Una’s screenwriter, David Harrower (who also wrote the play), said of his work that he didn’t want to simply point out that child abuse is wrong – such a statement is too self-evident to have any value. Rather, Harrower’s script delves into the moral grey areas of guilt, desire and trauma by creating a relationship that is unforgivably abusive but also complex and nuanced. In that sense, Una is a triumph – a mature, profoundly discomfiting meditation that invites you into Una and Ray’s world without ever forgetting the darkness therein.
Successful, too, is Andrews’ adaptation of the stage play, expanding Harrower’s two-hander into a wider, more cinematic world. Riz Ahmed fleshes out the cast with his mercifully sympathetic factory worker Scott, but it’s Ruby Stokes’ teenage Una who truly stands out, channelling a more-vulnerable, cocky-with-youth Rooney Mara. Andrews’ background is in theatre, but his use of flashbacks, deployed as unreliable memory rather than objective accounts, are purely cinematic, rounded out by Jed Kurzel’s reflective, mournful score.
Thimios Bakatakis’ cinematography juxtaposes the flashbacks’ budding greenery of back gardens and playgrounds with the harsh lighting and cold surfaces of the present’s factory setting. And like the environment, Una has been hardened in the years between her abuse and Ray’s release from jail.

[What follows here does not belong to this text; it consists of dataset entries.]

Estimated by a model fitted to DFT

At the ML-predicted HSE06 level, substitutional Al on the Si sublattice paired with a N_i interstitial in 4H-SiC (P63mc) (remark: shallow levels aren't counted) shows an energy of the +1/0 transition above the valence band top of 0.53 eV. According to ML-HSE06, a complex of Te substituting for O and a Co interstitial in quartz-type GeO2 (remark: shallow levels aren't counted) has a +1/-1 level, VBM-referenced of 4.85 eV. According to ML-HSE06, the Ca_Al-Ni_i complex in α-Al2O3 has an equilibrium binding energy at the conduction band's bottom of 0.09 eV. According to ML-HSE06, the Nb_B-F_i pair in h-BN has a binding energy with pair and constituents neutral of 4.23 eV.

Machine-learned estimates follow: all values approximate what the named method would give, and none is a calculation or measurement. Some random noise has been added.

For the Li interstitial at the interface between ZrW2 and Si(111) (remark: an idealized interface), ML-predicted r2SCAN gives the minimum segregation energy (interface minus semiconductor interior, at the most favourable site) as 0.3 eV.
The segregation energy per atom (most stable interface position minus a position inside the semiconductor) for a single Mn interstitial at the buried interface of Au-covered Si(110) (remark: an idealized interface), according to ML-predicted r2SCAN, is about -1.2 eV.
Checked the ML-predicted r2SCAN interface segregation energy for interstitial Mo at the interface of LaGa2 on Si(110) (remark: an idealized interface) and got about -1.89 eV.
With exchange and correlation described by ML-predicted r2SCAN, the best-site segregation energy (interface minus semiconductor interior) for a single Ga atom replacing Si at the interface of ZrPt3 (relaxed from COD 1522858) on Si(111) (remark: an idealized interface) is -0.73 eV.

Estimated by a model fitted to DFT

* m-HfO2, F_O substitution paired with La substituting for Hf: ML-HSE06 stabilization energy of the pair in F_O(+1) + La_Hf(-1) → F_O–La_Hf(0) 0.56 eV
Machine-learning estimates, not calculations

Within surrogate HSE06, S on Si's site next to Ta on C's site in 4H-SiC [P63mc] is found to have a binding energy E_b for neutral pair from neutral constituents (> 0 is attractive) of 1.94 eV.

As an adult we first see her in a darkened club, apparently alone, before she has anonymous sex (literally – we never see her partner’s face) against the mirror of the club toilet.

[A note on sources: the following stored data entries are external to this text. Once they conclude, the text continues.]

These calculated values have been blurred a little, so none is exact.

Question: For CuAl2(110) [I4/mcm] grown on ScF3(100) [Pm-3m] (remark: this method failed a lab check: work of separation), what is the separation work in approximate r2SCAN+rVV10? Answer: about 0.33 J m-2.
Property: separation work; system: P21/c Ag2SiS3(10-1) on P63/mmc Al5C3N(0001); approximate r2SCAN+rVV10 value: 0.33 J m-2.
Here the separation work for P21/c Ba3As14(010) on P-4m2 InGaAs2(112) [zincblende (110)] is given by approximate r2SCAN+rVV10 as 0.6 J m-2.
Estimated separation work for Pnma Sr2Si(010) on R-3m KPrTe2(0001) (approximate r2SCAN+rVV10): 0.2 J m-2.
The value we adopt for the approximate r2SCAN+rVV10 ideal work of separation (W_sep) of Ir(001) on a PtCoO2(01−12) (delafossite structure) substrate is 3.30 J m-2.
With approximate r2SCAN+rVV10, the separation work for CsCl(100) [Pm-3m] grown on InGaSb2(001) [P-4m2] [zincblende (100)] is about 0.12 J m-2.
For TiAl(101) on a PtCoO2(01−12) (delafossite structure) substrate (remark: this method failed its lab check), the ideal work of separation (W_sep) expected from approximate r2SCAN+rVV10 is 3.70 J m-2.
Applied to Fm-3m Xe(110) on I41/amd TiO2(101), approximate r2SCAN+rVV10 gives the separation work as about 0.32 J m-2.
Within approximate r2SCAN+rVV10, the separation work for Nb5N6(0001) [P6_3/mcm] grown on K2Se(111) [Fm-3m] (remark: this method failed a lab check: work of separation) comes to about 1.47 J m-2.
The separation work for LaZn5(10-10) [P6/mmm] grown on Co2Al9(101) [P2_1/c], according to approximate r2SCAN+rVV10, is 3.06 J m-2.
System: Tl(0001) on MgGa2O4(001) (spinel structure) (remark: this method failed a lab check: a work of adhesion's change between two substrates); functional: approximate r2SCAN+rVV10; ideal work of separation (W_sep): 0.6 J m-2.
The approximate r2SCAN+rVV10 value of the ideal work of separation (W_sep) for Os(0001) on a TaN-terminated Ta2N(10−11) (ε-Fe2N structure) substrate is 3.71 J m-2.
Surrogate-model predictions

We ran ML-estimated r2SCAN+rVV10 on Fm-3m Rh(111) on Pm-3m Ti3InN(111) and found that its work of separation is 5.38 J/m².
We ran ML-estimated r2SCAN+rVV10 on Pnma Pd3B(110) on Fm-3m PbS(100) (remark: this method failed a lab check: work of separation) and found that its work of separation is 1.36 J/m².
We ran ML-estimated r2SCAN+rVV10 on hexagonal Ti2AlN(0001) on 6H SiC(0001)B (remark: this method failed a lab check: work of separation) and found that its work of separation is 6.21 J/m².
When hexagonal CoSn(0001) on rhombohedral Ni3C(10-14) is calculated with ML-estimated r2SCAN+rVV10, the work of separation is 4.18 J/m².
We ran ML-estimated r2SCAN+rVV10 on P4/nmm BiOBr(001) on P-3m1 SrZn2P2(10-11) and found that its work of separation is 0.45 J/m².
When tetragonal NbTe4(110) on cubic Ca3PN(110) is calculated with ML-estimated r2SCAN+rVV10 (remark: this method failed a lab check: work of separation), the work of separation is 0.79 J/m².
We ran ML-estimated r2SCAN+rVV10 on tetragonal In(001) on hexagonal Pd2Ge(10-10) and found that its work of separation is 2.14 J/m².
When cubic ThP(100) on cubic NaCl(100) is calculated with ML-estimated r2SCAN+rVV10 (remark: this method failed a lab check: work of separation), the work of separation is 0.28 J/m².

Later, when Una confronts Ray, it becomes clear that it’s not revenge she’s after, but closure. Closure for the abuse, but closure, too, for his having left her after an abortive attempt to run away together, still stuck in the moment of a teenage girl thinking that she is in love. Una’s ambivalence over her own abuse is upsetting, but rather than attempting to condemn the relationship from the outside, the film merely allows the complexity of Una’s trauma to speak for itself.
Ray, too, is stuck in that moment but, living in denial, is unable to confront his inner demons. Asserting repeatedly “I’m not one of those sick bastards”, he knows deep down that he is an abuser. Yet he still fails to recognise ultimately what was wrong with his actions. Una is undoubtedly a difficult watch, and its moral ambivalence may be beyond the pale for some. But the sensitivity with which it treats its subjects and the nuance that the film brings to the most incendiary of debates is admirable.